In above figure illustrates a crash sensitive optical network node at the POP of an ultra long haul (ULH) network. The network is monitored by local measurement equipment and the results are displayed at the NOC. Here, the measurement equipment must offer remote operation capability so that the measurement equipment can be controlled and monitored using an internet browser via internet or LAN. In this way, local test equipment can be accessed remotely with the same ‘look and feel’ offered through direct operation via touch screen.
This capability enables technicians at the NOC or CO to access any monitoring point at any POP on the network. In a multi-user case, this view is not limited to an individual’s terminal, so other technicians are able to share one view simultaneously. This allows the local technician to set up the test head with the required amount of test ports on demand.

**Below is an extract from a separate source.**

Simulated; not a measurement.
{"formula": "Co2ZrAl", "space_group": "Fm-3m", "property": "pair of antisites", "of": {"defect": "Al and Zr on each other's sites", "charge": 0}, "method": {"name": "r²SCAN supercell, relaxed in a fixed cell", "program": "dft", "known_error": "It wasn't checked against measurement; in our tests larger cells changed it by up to 0.52 eV, and may change it by more where the two atoms aren't neighbours or leave their sites."}, "notes": ["Two nearby atoms of unlike elements, from among Al, Co and Zr, were exchanged in an antiferromagnetic supercell of 64 atoms that repeats every 10.5 Å, and all atoms were relaxed in the fixed cell.", "The remaining notes are on the crystal's structure and ground state.", "r²SCAN can give a metal moments that are too large, or that the real one lacks, and can choose the wrong order."], "caution": "The crystal's structure or ground state is in some doubt; see the notes after the results.", "structure": {"cell": {"a": 6.08}, "sites": [["Co", "8c", 0.25, 0.25, 0.25], ["Zr", "4a", 0, 0, 0], ["Al", "4b", 0.5, 0.5, 0.5]], "relaxed_in": "r²SCAN", "starting_structure": "a calculated one from the Materials Project"}, "values": {"energy_to_exchange_two_nearby_atoms_eV": 2.13}, "ground_state": {"method": "r²SCAN", "program": "dft", "energy_above_hull_meV_per_atom": 0, "magnetic_order": "antiferromagnetic"}, "notes_on_the_results": {"notes": ["The cheapest pair is Al–Zr (3.07 Å), whose exchange takes 2.13 eV.", "The mean distance to the atoms that were nearest to each site goes from 2.63 to 2.64 Å with Zr on Al's site (8 Co) and from 2.63 to 2.57 Å with Al on Zr's site (8 Co).", "A learned potential (PET-OMat) gave DFT its first guesses, and found no other low minimum by pushing the atoms around this pair, leaving aside any in which it goes back. Also relaxed: Al–Zr (2.98 Å), 0.01 eV higher. Further pairs were relaxed only with that potential, which puts Al–Co (2.63 Å) and Co–Zr (2.63 Å) higher, though it can misrank them.", "The remaining notes are on the crystal's structure and ground state.", "In its magnetic order, a distortion strains the crystal by up to 2.1%, which is averaged out in the structure that is given."]}, "run_times": {"this_property": ["The learned potential PET-OMat, relaxations of a supercell with an antisite pair (64 atoms, 4 defect positions): 24 s on 16 vCPUs (AMD EPYC).", "r²SCAN relaxation in a fixed cell, 2 runs (64 atoms, 3×3×3 k-mesh, spin-polarised, 4 steps): 85 s to 2.1 min each on 16 vCPUs.", "r²SCAN relaxation in a fixed cell (64 atoms, 3×3×3 k-mesh, spin-polarised, 4 steps): 7 s on one H100 GPU.", "r²SCAN single point, 6 runs (spin-polarised): from 13 s (8 atoms, 1,536 k-points) to 3.2 min (64 atoms, 192 k-points) on 16 vCPUs, summing to 8.5 min.", "r²SCAN single point (8 atoms, 216 k-points, spin-polarised): 9 s on 4 vCPUs (Intel Xeon 6975P-C).", "r²SCAN single point (64 atoms, 192 k-points, spin-polarised): 14 s on one H100 GPU.", "Together these used 3.3 vCPU-hours and 20 s of an H100.", "Its runs, timed or not, include those on the perfect crystal."]}}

Through remote operation, the need to travel to specific sites (and the associated costs) is reduced as technicians can be linked directly with the equipment. In addition, the concept itself facilitates more frequent performance checks at additional and potentially critical monitoring points. Extended monitoring helps assure and improve overall network performance as potential problems can be detected earlier. As long as a piece of measurement equipment is not required elsewhere in the network, it too can be linked to additional monitoring points and monitored through the LAN.
In above figure shows details of a network node in a configuration such as the one discussed previously in which a DWDM MUX/DEMUX and typical monitoring points are clearly marked. At A and B, a lengthy bit error rate measurement could be performed in the respective OC-192c and OC-48 channels assuming these channels are not used for payload traffic. For this setup, the connection is looped back at the adjacent POP.
At C, the optical parameters such as optical power or optical signal to noise ratio (OSNR) can be compared with those of the DWDM signal at D. Using an OSA, the full DWDM spectrum can be displayed at D, then analyzed and monitored over extended periods. At C - between MUX and transponders - B3 errors can be monitored to check the quality of the incoming east-west ULH link.
If the measurement equipment offers multi-port capability, the NOC can observe several monitoring points at the same time. If necessary, additional ports can be generated simply by adding measurement mainframes which can be operated individually via the same browser at a single terminal in the NOC. Multi-user capability of the measurement equipment also offers the same view of the monitoring information to any other CO or NOC terminal. A similar set up is also used in the verification center (VC) labs of carriers where new network configurations are evaluated. In the case of the VC, the equipment is distributed through a lab. Remote access from the office via LAN in this scenario is also useful.
Ultra long-haul networks carry high bandwidth representing heavy Internet and voice traffic. Optimum performance of each NE is key to running a reliable and profitable network operation.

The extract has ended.